E-3DGS: Event-Based Novel View Rendering of Large-Scale Scenes Using 3D Gaussian Splatting
Sohaib Zahid, Viktor Rudnev, Eddy Ilg, Vladislav Golyanik
TL;DR
This work tackles the limitations of RGB-based novel view synthesis in challenging lighting and high-speed scenes by introducing E-3DGS, which uses 3D Gaussian splatting supervised by color event streams to render large-scale, unbounded scenes. The method integrates frustum-based initialization, adaptive event windows, isotropic Gaussian regularization, and pose refinement via Gram-Schmidt to achieve fast training and rendering while maintaining high visual fidelity. Empirical results on real and synthetic datasets show that E-3DGS outperforms EventNeRF by 11–25% in PSNR and operates orders of magnitude faster, with robust performance across diverse scenes. The work also contributes new real and synthetic event datasets, establishing a scalable framework for event-based view synthesis with practical implications for robotics, AR/VR, and large-scale visualization.
Abstract
Novel view synthesis techniques predominantly utilize RGB cameras, inheriting their limitations such as the need for sufficient lighting, susceptibility to motion blur, and restricted dynamic range. In contrast, event cameras are significantly more resilient to these limitations but have been less explored in this domain, particularly in large-scale settings. Current methodologies primarily focus on front-facing or object-oriented (360-degree view) scenarios.
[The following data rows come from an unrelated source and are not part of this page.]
Computed values

* TaMnGe4 (100) (#12), 4.1 Å thick: PBEsol mean distance to the nearest neighbour 2.609 Å, distance between the film's outermost nuclei 2.623 Å, shortest distance between two atoms 2.581 Å
* HfSiC2 (11-20) (#160), 6.6 Å thick: PBEsol mean distance to the nearest neighbour 1.914 Å, distance between the film's outermost nuclei 5.242 Å, shortest distance between two atoms 1.815 Å
* Fe5Ni (11-20) (#166), 7.8 Å thick: PBE mean distance to the nearest neighbour 2.336 Å, distance between the film's outermost nuclei 5.926 Å, shortest distance between two atoms 2.213 Å
* CsCl-type ruthenium monosilicide (110), 12.5 Å thick: PBE mean distance to the nearest neighbour 2.490 Å, distance between the film's outermost nuclei 10.45 Å, shortest distance between two atoms 2.434 Å
* Zr3HfSe8 (#25), ultrathin sheet, thickness of 2 layers: PBE+D3(BJ) mean distance to the nearest neighbour 2.596 Å, height between the outermost atoms 13.80 Å, mean spacing of the layers 7.797 Å
* Au2Cu (0001) (#164), 6.6 Å thick: PBEsol mean distance to the nearest neighbour 2.647 Å, distance between the film's outermost nuclei 4.170 Å, shortest distance between two atoms 2.647 Å
* VBr3 (vanadium tribromide), ultrathin sheet: PBE mean distance to the nearest neighbour 2.546 Å, height between the outermost atoms 2.931 Å, lattice constant a 6.627 Å, mean distance from V to its 6 nearest neighbours 2.546 Å
* Li3Ga2 (0001) (#166), 18.4 Å thick: PBEsol (remark: doubtful) mean distance to the nearest neighbour 2.609 Å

For the first time, we introduce 3D Gaussians for event-based novel view synthesis. Our method reconstructs large and unbounded scenes with high visual quality. We contribute the first real and synthetic event datasets tailored for this setting. Our method demonstrates superior novel view synthesis and consistently outperforms the baseline EventNeRF by a margin of 11-25% in PSNR (dB) while being orders of magnitude faster in reconstruction and rendering.